### Task statement
Write out exactly the lines of the entries below from the one holding "LiAg₂As; Fm3̄m, No." to the one holding "ordered W₀.₅Mo₀.₅Co₃; P6̄m2, No.", inclusive, and leave out all other lines.

### Information
Computed values

crystal; space group; system; method; remark; result; measured
SnSi3O8; Immm; -; LAK; -; reciprocal of the direction-averaged inverse hole effective mass 1.361 m_e; -
ordered Hf₀.₂₅Zr₀.₂₅Ti₀.₅Si₂; C222, No. 21; -; PBEsol; -; longest Ti–X distance (X = first-shell neighbor) 2.879 Å; -
ordered Ga₀.₅Al₀.₅As; P3m1, No. 156; -; PBEsol; doubtful; static εr 13; -
SiO2; I-4m2; -1.5% biaxial strain in the (100) plane; Vashishta (force field); -; atomic volume 20 Å3/atom; unstrained SiO2 (P3221): volume = 12.54 Å³/atom (diffraction)
copper cobalt tin selenide; C2, No. 5; -; r2SCAN; -; maximum atom-resolved spin moment 2.306 μB; -
alpha-NiS; P63/mmc; -; PET-OMat-S (machine-learned potential); without LO-TO splitting; highest optical phonon frequency at Γ 245 1/cm; NiS (R3m): highest zone-centre phonon = 370 cm⁻¹ (Raman)
In4PAs2Sb; P3m1; -; PBEsol; -; "arithmetic mean of the Voigt and Reuss shear moduli 23.54 GPa; Young's modulus E in the Hill approximation 61.54 GPa; stiffness matrix element C11 85.50 GPa; stiffness matrix element C12 41.26 GPa; stiffness matrix element C13 30.23 GPa; stiffness matrix element C33 104.3 GPa"; -
TiMoSe₃Te; -; free-standing 2D crystal, cell parameters taken from WMoSe₃Te; optB88-vdW; doubtful; work function φ 5.7 eV; -
C54-titanium disilicide; -; -; PBEsol; -; "unit cell dimension a 4.758 Å; unit cell dimension b 8.177 Å; unit-cell parameter c 8.507 Å; density ρ 4.176 g/cc; average nearest-neighbour interatomic distance 2.524 Å; min. Ti–1NN distance 2.537 Å"; a = 4.8, b = 8.27, c = 8.55 Å (quoted from Rosenkranz and Frommeyer, on the paper's own axes), density = 4 g/cm³ (300 K)
Pb₂BiTaO₆; I4/m, No. 87; -; MACE-MPA-0 (machine-learned potential); -; lowest optical phonon frequency at Γ (imaginary shown as negative) -120.6 1/cm; -
W₂MoS₉; Cmmm, No. 65; -; r2SCAN; -; atomic volume 28 Å3/atom; -
LiAg₂As; Fm3̄m, No. 225; -; LDA; -; calculated electronic band gap 0.0 eV; -
BaPbTi2O6; P4/mmm; -; PBEsol; -; atomic volume 12 Å3/atom; -
CoNiGeSi; P4mm, No. 99; -; SevenNet-0 (machine-learned potential); -; atomic volume 12 Å3/atom; -
2H-tungsten diselenide; P6₃/mmc, No. 194; -1.5% biaxial strain parallel to (0001); PBE+D3(BJ); -; "lowest optical phonon frequency at Γ (imaginary shown as negative) 28.00 1/cm; direction-averaged optical dielectric constant 13.09"; -
Cs₂PbCdBr₆; P4/mmm, No. 123; -; PBEsol; -; calculated minimum direct band gap 1.852 eV; -
ordered Sn₀.₁₂₅Si₀.₃₇₅Ge₀.₅; P4̄3m, No. 215; -1.5% biaxial strain parallel to (111); B3PW91; -; calculated minimum direct band gap 1.295 eV; -
Pb₂AlTaO₆; P4/mmm, No. 123; -; PBEsol; -; ΔHf -2.4 eV atom⁻¹; -
nickel monosilicide; Pmmn, No. 59; -; rev-vdW-DF2; doubtful: it relaxed to a cell whose proportions differ from the given one's by over 8%; calculated electronic band gap 0.0 eV; NiSi (Pnma): band gap = 0 eV (metallic, no gap)
ordered W₀.₅Mo₀.₅Co₃; P6̄m2, No. 187; -1% biaxial strain parallel to (0001); LDA; -; net spin moment 0.1 μB/atom; -
MgZn3O4; Pm; +1.5% biaxial strain in the (010) plane; PBE0@PBE; -; calculated electronic band gap 3.6 eV; MgZn3O4 (alloy, P63mc): band gap = 3.83 eV (film, optical absorption)
Ga₂NP; R3m, No. 160; -; LAK; -; calculated electronic band gap 0.0 eV; -
titanium dioxide-II; -; -; GFN1-xTB (tight binding); -; lowest optical phonon frequency at Γ (imaginary shown as negative) 138.5 1/cm; -
AuCu2; I4/mmm; -; PBE; -; atomic volume 14 Å3/atom; -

### Problem solution
LiAg₂As; Fm3̄m, No. 225; -; LDA; -; calculated electronic band gap 0.0 eV; -
BaPbTi2O6; P4/mmm; -; PBEsol; -; atomic volume 12 Å3/atom; -
CoNiGeSi; P4mm, No. 99; -; SevenNet-0 (machine-learned potential); -; atomic volume 12 Å3/atom; -
2H-tungsten diselenide; P6₃/mmc, No. 194; -1.5% biaxial strain parallel to (0001); PBE+D3(BJ); -; "lowest optical phonon frequency at Γ (imaginary shown as negative) 28.00 1/cm; direction-averaged optical dielectric constant 13.09"; -
Cs₂PbCdBr₆; P4/mmm, No. 123; -; PBEsol; -; calculated minimum direct band gap 1.852 eV; -
ordered Sn₀.₁₂₅Si₀.₃₇₅Ge₀.₅; P4̄3m, No. 215; -1.5% biaxial strain parallel to (111); B3PW91; -; calculated minimum direct band gap 1.295 eV; -
Pb₂AlTaO₆; P4/mmm, No. 123; -; PBEsol; -; ΔHf -2.4 eV atom⁻¹; -
nickel monosilicide; Pmmn, No. 59; -; rev-vdW-DF2; doubtful: it relaxed to a cell whose proportions differ from the given one's by over 8%; calculated electronic band gap 0.0 eV; NiSi (Pnma): band gap = 0 eV (metallic, no gap)
ordered W₀.₅Mo₀.₅Co₃; P6̄m2, No. 187; -1% biaxial strain parallel to (0001); LDA; -; net spin moment 0.1 μB/atom; -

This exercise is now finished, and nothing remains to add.